(Task directions) In the entries below, find each line where the word "site" appears and give only the total count of such lines.

[Stored items]
= = = =

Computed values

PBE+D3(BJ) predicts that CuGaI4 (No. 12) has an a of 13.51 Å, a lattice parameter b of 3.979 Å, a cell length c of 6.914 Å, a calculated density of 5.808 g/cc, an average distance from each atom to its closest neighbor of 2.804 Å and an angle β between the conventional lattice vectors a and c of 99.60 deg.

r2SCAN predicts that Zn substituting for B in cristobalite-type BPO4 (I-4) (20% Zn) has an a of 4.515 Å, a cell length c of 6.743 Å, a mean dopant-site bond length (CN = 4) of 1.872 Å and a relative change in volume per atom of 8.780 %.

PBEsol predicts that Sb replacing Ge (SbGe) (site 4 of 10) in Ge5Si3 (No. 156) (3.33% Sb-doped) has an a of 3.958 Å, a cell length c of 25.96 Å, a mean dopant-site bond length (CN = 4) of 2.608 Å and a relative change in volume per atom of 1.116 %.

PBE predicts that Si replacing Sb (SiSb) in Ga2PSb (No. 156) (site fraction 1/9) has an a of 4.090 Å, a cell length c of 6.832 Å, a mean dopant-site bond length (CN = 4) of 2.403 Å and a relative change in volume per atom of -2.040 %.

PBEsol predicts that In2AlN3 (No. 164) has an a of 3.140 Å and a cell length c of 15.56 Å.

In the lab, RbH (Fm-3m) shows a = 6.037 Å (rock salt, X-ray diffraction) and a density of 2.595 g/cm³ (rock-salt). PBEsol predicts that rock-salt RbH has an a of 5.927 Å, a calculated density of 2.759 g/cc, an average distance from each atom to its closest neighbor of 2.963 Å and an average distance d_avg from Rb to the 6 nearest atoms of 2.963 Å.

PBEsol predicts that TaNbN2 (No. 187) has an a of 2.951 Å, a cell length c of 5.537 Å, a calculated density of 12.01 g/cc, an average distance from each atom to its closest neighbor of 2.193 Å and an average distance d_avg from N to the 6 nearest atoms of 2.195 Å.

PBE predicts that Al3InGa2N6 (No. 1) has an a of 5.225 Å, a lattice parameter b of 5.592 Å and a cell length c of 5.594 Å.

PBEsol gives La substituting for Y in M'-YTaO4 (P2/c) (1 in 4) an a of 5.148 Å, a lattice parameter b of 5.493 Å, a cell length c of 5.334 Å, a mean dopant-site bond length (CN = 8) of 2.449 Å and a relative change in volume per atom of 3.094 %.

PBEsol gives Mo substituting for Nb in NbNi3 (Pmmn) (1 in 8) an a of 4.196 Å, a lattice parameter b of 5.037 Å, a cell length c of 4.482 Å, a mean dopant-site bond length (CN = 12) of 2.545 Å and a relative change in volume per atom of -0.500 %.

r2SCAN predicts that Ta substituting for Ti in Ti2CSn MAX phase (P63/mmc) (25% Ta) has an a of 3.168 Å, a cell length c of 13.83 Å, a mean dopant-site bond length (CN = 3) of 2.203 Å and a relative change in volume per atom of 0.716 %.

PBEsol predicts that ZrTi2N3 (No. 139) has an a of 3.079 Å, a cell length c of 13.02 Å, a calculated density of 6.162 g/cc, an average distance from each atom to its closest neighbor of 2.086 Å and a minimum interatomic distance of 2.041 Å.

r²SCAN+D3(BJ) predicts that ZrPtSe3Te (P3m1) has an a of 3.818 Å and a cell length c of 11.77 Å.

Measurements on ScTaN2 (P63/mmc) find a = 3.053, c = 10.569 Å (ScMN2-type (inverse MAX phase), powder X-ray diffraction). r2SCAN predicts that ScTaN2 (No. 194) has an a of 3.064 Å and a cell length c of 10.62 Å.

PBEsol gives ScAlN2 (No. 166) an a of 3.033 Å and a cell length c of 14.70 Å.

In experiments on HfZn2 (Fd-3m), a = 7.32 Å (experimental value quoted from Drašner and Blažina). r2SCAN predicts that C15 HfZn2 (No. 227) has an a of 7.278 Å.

= = = =

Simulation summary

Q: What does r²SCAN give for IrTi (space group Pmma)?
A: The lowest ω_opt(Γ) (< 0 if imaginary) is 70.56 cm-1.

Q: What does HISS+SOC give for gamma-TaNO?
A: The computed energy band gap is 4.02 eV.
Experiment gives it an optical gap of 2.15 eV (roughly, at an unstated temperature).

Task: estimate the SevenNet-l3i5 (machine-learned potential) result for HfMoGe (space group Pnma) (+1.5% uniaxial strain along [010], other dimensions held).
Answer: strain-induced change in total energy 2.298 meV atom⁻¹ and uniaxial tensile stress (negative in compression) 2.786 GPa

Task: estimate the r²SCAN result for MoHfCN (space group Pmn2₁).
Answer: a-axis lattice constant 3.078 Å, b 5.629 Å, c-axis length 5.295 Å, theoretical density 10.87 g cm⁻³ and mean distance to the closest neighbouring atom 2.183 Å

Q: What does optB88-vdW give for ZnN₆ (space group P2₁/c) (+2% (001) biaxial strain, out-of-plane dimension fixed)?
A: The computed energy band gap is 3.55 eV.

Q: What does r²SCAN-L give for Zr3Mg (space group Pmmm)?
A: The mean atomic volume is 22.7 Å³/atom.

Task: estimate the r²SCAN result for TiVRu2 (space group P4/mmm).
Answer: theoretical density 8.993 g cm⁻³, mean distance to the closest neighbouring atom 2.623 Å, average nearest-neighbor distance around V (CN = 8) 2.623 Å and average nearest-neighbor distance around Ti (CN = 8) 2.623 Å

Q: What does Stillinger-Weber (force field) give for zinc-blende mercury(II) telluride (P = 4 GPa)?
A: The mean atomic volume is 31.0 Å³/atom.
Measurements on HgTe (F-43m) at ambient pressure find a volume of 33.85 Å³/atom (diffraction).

= = = =

(Exercise output) 6